Battle re-enactment fires up

Loud bangs and poofs of smoke and sawdust will reverberate from Tauranga Domain tomorrow in a live firing of salutes to commemorate 150 years since the 1864 Battle of Gate Pa.

The public is being encouraged to attend one of three re-enactments during the day, to be performed by the visiting NZ Armed Constabulary Force Re-enactment Artillery Unit contingent.

The NZ Armed Constabulary Re-enactment Unit will perform a re-enactment of the Battle of Gate Pa at Tauranga Domain, as part of 150-year commemorations.

NZ Armed Constabulary Force Re-enactment Society commandant John Osborne says the free public event will see cannon and gun firing displays at 10am, 12pm and 2pm at the domain's northern end.

'We will be staging three gun salutes – each time firing two six-pounder Armstrong full-size field guns and five full-size 12-pounder Coehorn mortars,” says John.

'They make a good noise – lots of bangs, flash and smoke.”

John says the group is making the re-enactments as 'real and accurate” to the battle as possible – using replica guns and participants dressing in period costumes.

'Our men will be in artillery uniform and the ladies in civilian dress.

'The public will also be able to inspect the guns on completion of each salute – and we'll have a raffle, with winners getting to fire the guns, ' says John, who says his group's replica Armstrong and Coehorn mortars were built in Napier by members in 1983 and 1985.

John says six-pounder Armstrong guns were brought to the battlefield on April 28, 1864, and set up in a battery with Coehorn mortars at a range of 350 yards.

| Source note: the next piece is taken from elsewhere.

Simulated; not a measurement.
{"formula": "Ag2AuPSe4", "space_group": "I-4", "property": "electric field gradients and quadrupole couplings", "method": {"name": "r²SCAN+rVV10", "program": "dft", "known_error": "In our tests on 74 crystals, 83 quadrupole couplings of various elements lay typically 10% from the measured ones, and within 25% four times in five, though small ones can be far off."}, "notes": ["The gradients are for atoms at rest. Vzz is the tensor's principal value of largest size. A coupling is the size of eQVzz/h, for the isotope's tabulated quadrupole moment Q (Stone, IAEA, INDC(NDS)-0833, 2021). A site's number counts its element's sites in the structure's order. The gradients are calculated with harder PAW data than usual, which can change the gradients at elements other than Au by about a tenth.", "Spin–orbit coupling is left out, which can move the gradients at and beside Au. In our tests it moved some heavy elements' by next to nothing, and Bi's in Bi₂Se₃ by over half.", "The remaining notes are on the crystal's structure and ground state.", "r²SCAN+rVV10 puts Cu's and Ag's filled d levels too high, so such a compound's gap is typically 0.6 to 1.1 eV too narrow, and can close."], "structure": {"cell": {"a": 5.935, "c": 11.111}, "sites": [["Ag", "2a", 0, 0, 0], ["Ag", "2c", 0, 0.5, 0.25], ["Au", "2b", 0, 0, 0.5], ["P", "2d", 0, 0.5, 0.75], ["Se", "8g", 0.2172, 0.2775, 0.6348]], "relaxed_in": "r²SCAN+rVV10", "starting_structure": "a calculated one from the Alexandria database"}, "values": {"sites": {"Ag1": {"Vzz_1e21_V_per_m2": -1.97, "asymmetry": 0.0}, "Ag2": {"Vzz_1e21_V_per_m2": 11.2, "asymmetry": 0.0}, "P": {"Vzz_1e21_V_per_m2": 0.165, "asymmetry": 0.0}, "Se": {"Vzz_1e21_V_per_m2": 41.9, "asymmetry": 0.19}}}, "ground_state": {"method": "r²SCAN+rVV10", "program": "dft", "energy_above_hull_meV_per_atom": 106, "magnetic_order": "none"}, "notes_on_the_results": {"notes": ["By Löwdin's projections, Au's d orbitals hold 9.77 electrons, and dxy + dx²−y² − (dxz + dyz)/2 − dz² is −0.01, with z along the axis of Vzz. These counts move charge from anions to cations, so they compare only between sites with like neighbours, and to about 0.03 electron. A positive imbalance makes Vzz more positive, but uneven p orbitals, which aren't counted, often outweigh it."]}, "run_times": {"this_property": ["r²SCAN+rVV10 single point with electric field gradients (8 atoms, 200 k-points, 800 eV cutoff): 87 s on 4 vCPUs (AMD EPYC).", "r²SCAN+rVV10 single point (8 atoms, 200 k-points): 34 s on 4 vCPUs (AMD EPYC).", "Together these used 8.1 vCPU-minutes."]}}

'The six-pounder Armstrong guns and Coehorn mortars were part of artillery barrage of the pa site, lasting from dawn to 4pm on April 29, 1864.”

John says at noon, two six-pounder guns were dragged across Kopurererua swamp and set up on the hillside opposite the pa, to fire directly into it.

It was believed the artillery barrage from all guns had killed most Maori defenders; and just after 4pm on April 29 an assault led by sailors, marines and soldiers of the 43rd Regiment charged forward.

But the Maori defenders sheltered in deep trenches and bunkers, coming through the barrage mostly unscathed.

'The attacking soldiers and sailors were met by a withering fire from the hidden defenders with many of them killed or wounded. The survivors turned and retreated back to their lines,” says John.

'This was the single most devastating repulse suffered by a British storming party during the whole of the New Zealand Wars period.”

The Pukehinahina Charitable Trust organised this public event.